It’s a bit embarrassing, looking back. I studied philosophy and history in school, read like an animal and wrote every chance I could. I was focused on thought and expression, but the role of art in all this never really occurred to me. My current interest in art grew out of a freelance assignment I had for a newsletter for financial advisors back in the summer of 2007. The article was short and dealt with investing in art. From there, I got my first art market story in Trader Monthly (RIP) – which was how I got into that magazine and which opened the door to my becoming a travel writer (I’ll get into that story some other time).
I now blog about art on Luxist more than cigars (with the latter being why Luxist hired me), and I’m really into it. I have an original hanging over my desk at day job and six paintings hanging in my apartment … with two more that I still need to pp on the walls. I was thinking about the extended version of how I got here, and my mind raced back to two college experiences. The first was more directly related to art, but the second was far more powerful (and I finally understand it).
During my senior year of high school/freshman year of college (they overlapped completely for me), I had an assignment for a British lit class. It somehow involved going to the Isabella Stewart Gardner Museum in Boston (which is where I lived at the time). A history teacher I had in high school (my junior year) suggested I keep an eye open for a piece by Albrecht Durer. I found it, and it made more of an impression on me than the much more famous “Rape of Europa” by Titian. The Durer piece just captured me.

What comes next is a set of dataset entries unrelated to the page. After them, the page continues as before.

Sn 5.067 3.002 13.557
Sn 8.046 7.771 13.905
Sn 2.46 7.963 13.995
O 2.992 4.986 14.772
O 5.594 9.959 14.795

Sn in place of one O atom (Ge12Na12O41Sn13, charge +1, atomic moments summing to 0.6 μB), loosely relaxed in r2SCAN:
78
Lattice="8.2435 4.7594 0 0 9.5188 0 0 0 14.8682" pbc="T T T"
O 5.387 9.523 0
Sn 5.488 6.349 0.878
Sn 2.711 1.586 1.016
Sn 8.193 11.111 0.95
Ge 2.707 4.731 1.732
Ge 8.187 4.778 1.765
Ge 5.456 9.5 1.78
O 3.809 6.05 2.122
O 1.072 1.26 2.336
O 3.235 3.158 2.338
O 1.068 5.118 2.26
O 6.516 5.104 2.258
O 0.47 7.926 2.277
O 5.968 7.875 2.26
O 3.824 9.879 2.343
O 6.628 10.714 2.289
Na 2.719 7.936 3.101
Na 8.217 8.012 3.19
Na 5.534 12.569 3.23
Na 5.102 6.254 3.909
Na 0.218 6.218 4.107
Na 2.802 11.063 4.237
O 1.86 8.939 5.036
Ge 0.127 9.343 5.039
O 4.576 4.242 5.125
O 2.487 6.236 5.107
O 7.29 9.257 5.13
O 7.332 12.633 5.102
O 4.557 8.118 5.225
O 4.954 11.026 5.202
O 1.713 3.467 5.292
Ge 2.966 4.648 5.705
Ge 5.603 9.464 5.656
Sn 6.779 6.305 6.347
Sn 2.853 7.811 6.442
Sn 5.735 12.536 6.442
Sn 0.214 3.782 6.745
O 8.035 4.884 7.37
O 3.054 4.867 7.503
O 5.778 9.405 7.461
Sn 2.702 1.634 8.382
Sn 8.221 11.204 8.41
Sn 5.338 6.419 8.76
Ge 8.164 4.836 9.169
Ge 5.497 9.58 9.235
Ge 2.711 4.762 9.278
O 3.808 9.887 9.633
O 1.069 1.325 9.667
O 1.056 5.164 9.71
O 0.502 8.005 9.685
O 6.622 10.842 9.733
O 3.229 3.151 9.752
O 6.538 5.138 9.837
O 5.959 8.003 9.904
O 3.769 6.022 9.96
Na 5.468 3.191 10.731
Na 2.665 8.019 10.732
Na 8.217 7.963 10.726
Na 2.689 1.618 11.626
Na 8.196 11.123 11.647
Na 5.449 6.387 11.847
O 1.551 3.535 12.509
O 4.365 4.425 12.577
O 2.159 6.386 12.621
O 7.688 6.395 12.566
O 4.291 8.299 12.575
O 1.612 9.19 12.567
O 7.101 9.199 12.592
O 4.922 11.15 12.57
O 7.067 13.039 12.585
Ge 2.698 4.763 13.054
Ge 8.2 4.783 13.069
Ge 5.44 9.541 13.081
Sn 5.45 3.18 13.896
Sn 2.692 7.966 13.903
Sn 8.223 7.958 13.882
O 2.67 4.577 14.831
O 8.215 4.815 14.858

I made eye contact with a piece that had been painted more than 300 years earlier and was nearly entranced as a result (Durer was amazing with eyes). It was at that moment, at the age of 17, that I realized I could enjoy art. It’s a shame it took me that long to come to the realization; I feel like I lost some time.
Like most lessons kids learn, it didn’t stick.

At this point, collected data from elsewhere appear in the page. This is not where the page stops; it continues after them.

Relaxed point defects in GeSi6C7 (P63)

Each is one defect in a periodic cell, named by the atoms that it adds and removes. Nearby atoms may have rearranged, and its site needn't be the most stable one. Unless it was free, the lattice is the bulk crystal's, which may come from another functional.

One interstitial C atom (C43Ge6Si36, charge +2), loosely relaxed in r2SCAN:
85
Lattice="8.1895 0 -5.0857 -4.0948 7.0923 -5.0857 4.0948 7.0923 5.0857" pbc="T T T"
Si 4.702 5.437 -7.632
Si 2.331 7.345 -7.615
Si 5.238 8.446 -7.617
C 6.919 3.262 -5.803
C 1.823 4.374 -5.736
C 4.699 5.413 -5.723
C -0.611 6.483 -5.736
C 7.575 6.493 -5.74
C 2.338 7.398 -5.719
C 5.245 8.448 -5.718
C 2.866 10.39 -5.749
C 5.951 11.459 -5.688
Si 7.579 1.638 -5.108
Si 5.236 3.719 -5.1
Si 2.947 5.729 -5.089
Si -2.345 6.781 -5.09
Si 5.839 6.773 -5.087
Si 0.594 7.756 -5.082
Si 3.493 8.742 -5.076
Si 6.43 9.759 -5.058
Si 7.058 12.836 -5.063
C 7.913 4.3 -3.404
C 4.707 0.602 -3.178
C 7.572 1.582 -3.194
C 2.251 2.71 -3.201
C 5.26 3.749 -3.208
C 2.956 5.733 -3.185
C -2.341 6.791 -3.185
C 5.857 6.78 -3.174
C 0.612 7.698 -3.197
C 8.825 7.792 -3.203
C 3.485 8.766 -3.18
C -1.839 9.825 -3.183
C 6.356 9.798 -3.182
C 1.219 10.867 -3.193
C 9.407 10.897 -3.218
C 7.038 12.798 -3.172
C 0 4.729 -3.085
C 4.089 11.815 -3.106
C 8.55 5.198 -2.762
Si -1.187 3.348 -2.598
Si 1.783 4.399 -2.569
Si -0.603 6.437 -2.564
Ge 4.043 2.338 -2.518
Si 6.833 3.114 -2.505
Si 4.701 5.419 -2.534
Si 2.346 7.403 -2.547
Si 5.219 8.459 -2.537
Ge 0.017 9.447 -2.533
Ge 8.191 9.534 -2.532
Si 2.925 10.455 -2.54
Si 5.851 11.481 -2.537
Si 3.501 13.51 -2.537
Si 10.227 4.407 -2.434
Si 7.553 6.723 -2.428
C 1.839 4.372 -0.665
C 2.874 10.413 -0.655
C 1.147 1.363 -0.636
C 4.699 5.41 -0.638
C 7.563 6.518 -0.596
C 2.338 7.405 -0.64
C 10.518 7.391 -0.643
C 5.237 8.45 -0.64
C -0.003 9.456 -0.554
C 8.176 9.455 -0.551
C 0.603 12.514 -0.643
C 4.084 2.361 -0.538
Ge -0.034 4.68 -0.298
Si 2.322 2.691 0.009
Si 5.25 3.724 0.012
Ge 8.183 4.722 -0.002
Si 2.954 5.742 -0.016
Si 5.814 6.787 0.022
Si 0.603 7.775 -0.005
Si 8.795 7.78 0.032
Si 3.488 8.762 -0.013
Si 6.411 9.782 0
Si 1.165 10.827 -0.012
Ge 4.092 11.819 0.002
C 3.008 5.771 1.89
C 5.862 6.79 1.912
C 3.498 8.768 1.887
Si 4.747 5.439 2.546
Si 2.361 7.432 2.544
Si 5.235 8.453 2.542

One interstitial C atom (C43Ge6Si36, charge +4), loosely relaxed in r2SCAN:
85
Lattice="8.1895 0 -5.0857 -4.0948 7.0923 -5.0857 4.0948 7.0923 5.0857" pbc="T T T"
Si 5.243 8.445 -7.665
Si 4.729 5.45 -7.615
Si 2.363 7.434 -7.635
C 2.859 10.419 -5.758
C 6.974 3.323 -5.735
C 1.844 4.393 -5.699
C 4.702 5.421 -5.719
C -0.6 6.469 -5.74
C 7.585 6.489 -5.736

I may have popped in there again while home from spring break at Ripon, where I spent the last two years of my undergrad experience. I think I did, but I don’t really remember. It was my first semester at Ripon, though, where I got the Big Lesson on art and didn’t even notice. It had to ferment for a while – about 10 friggin’ years – before finally dawning on me.
About six weeks after arriving at Ripon, I was bored out of my mind, having let a handful of profs talk me into taking intro classes (because of my age), despite the fact that I was bringing 50 credits in with me. Looking back, I should have stood my ground, as a few other profs had advised, but I didn’t want to start off on the wrong foot (another lesson I learned – fuck other people when you know you’re right). So, I was looking for work and found a prof more than happy to give it – he later became my academic advisor, and the independent study he set me up with is ultimately what got me to change my major to philosophy.
Well, the first assignment was to read the first two chapters of Oswald Spengler’s Decline of the West. To call that tome dense would be an understatement, but it remains my favorite philosophical work. The guy was a fucking genius, even if his own thinking was doomed to fall victim to itself. Well, I tore through the chapter on the rise and fall of cultures and next the one on mathematics varying by each of the major cultures Spengler described. That made sense to me, I could understand math, despite my tenuous grasp on calculus (which is grasp no more).
Then, I wound up in the art chapter (part of the second assignment for that independent study). I was scared shitless. I knew exactly jack shit about art and was immediately coming up with ways to bullshit my way through the material. I was able to hang on by equating Spengler’s argument about art to his argument about mathematics, which was good enough for the course (don’t get me wrong, I worked my ass off on this and knew the material cold, but I didn’t nail the art-related thinking the way I did the other chapters).
Now, it all makes complete sense to me. To boil it down to art as cultural expression is irresponsibly easy. But, that’s about it. I see art as similar to mathematics in that it is one of the languages a society uses to communicate its beliefs. We do that with spoken/written language (language being a series based on a set of 26 characters, in the western world, at least, while mathematics is based on 10) and math – think about the role of zero as describing what a culture believes. We do this with art as well, but without a discrete set of starting points, it’s a bit harder to grasp.
It’s taken me 15 years since I looked ol’ Albrecht in the eyes to really understand how this works, but I get it now (finally).